If we have a BST but want to keep it balanced, how much more expensive does adding an element to it become? Clearly adding an element (without maintaining balance) is of time complexity O(log(n)), as we traverse the tree down to the point where we should add the element, but if we want to maintain a balanced tree such that our worse case search time remains O(log(n)), how much more expensive are the operations of

1. Checking if our tree is balanced after we have added an element
2. Balancing the tree through left or right rotations if it is now unbalanced. Thanks

Answer 1

Checking if a tree is balanced is clearly in time linear in the size of the tree.

However, balancing when inserting or deleting nodes can indeed be done in $\mathcal{O}(\log n)$, using AVL trees or red-black trees for example.

Answer 2

The cost of inserting into a height-balanced binary search tree (i.e. an AVL tree) is $O(\log n)$. You would first augment the BST’s data structure so that a height value is stored for each node.

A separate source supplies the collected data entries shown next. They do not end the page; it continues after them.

First-principles data

When ordered Al0.75In0.25N (Cm) (uniaxial [010] strain of +1.5%, laterally clamped) is calculated with r²SCAN (remark: doubtful), the hole effective mass (harmonic mean over directions) is 1.193 mₑ.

1. Ti2Mo3Si3 (space group Ibam), (100) surface, 9.6 Å film: r2SCAN density of states within about 0.2 eV of the Fermi energy 0.851 states/eV per atom
2. NbYN2O (space group Ima2, No. 46): PBEsol formation energy -1.96 eV atom⁻¹
3. Zn4Ni5Cr (space group P4/mmm, No. 123): PBEsol stiffness matrix element C33 232.4 GPa, stiffness matrix element C44 123.0 GPa, Poisson's ratio from the Hill-averaged bulk and shear moduli 0.312, polycrystalline P-wave velocity 5.742 km s⁻¹, vt (polycrystal) 2.999 km s⁻¹, θD^el 445.0 K
4. ZnAg4Au5 (space group P4/mmm, No. 123): r²SCAN+SOC density of states within about 0.2 eV of the Fermi energy 0.245 states/eV per atom
5. MoZrTi2Se8, Sb atom occupying a Se lattice site (next to 1 Mo and 2 Ti) in a sheet, 1/16 substitution: HSE06 density of states within about 0.4 eV of the Fermi energy 0.099 states/eV per atom, spin polarization near the Fermi level 26.36 %, net magnetic moment of the simulation cell (spin only) 3 Bohr magnetons, maximum local spin moment 2.014 Bohr magnetons
6. Sn2InCu (space group P4/mmm, No. 123): PET-OMat-S (machine-learned potential) mean atomic volume 23.3 A^3/atom
7. CdPb2S3 (001) (space group Cmcm, No. 63), 5.8 Å thin film: HSE12 IP 5.14 eV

For an insert operation, finding the insertion point takes $O(\log n)$ time. Then, rebalancing the tree requires retracing the path upwards from the insertion point towards the root, which takes $O(\log n)$ time. More specifically, as you go upwards, the height values are updated and you check for height imbalance, performing rotations if necessary. Each rotation takes $O(1)$ time. So the total cost of insertion - of both finding the insertion point and rebalancing - is $O(\log n)$.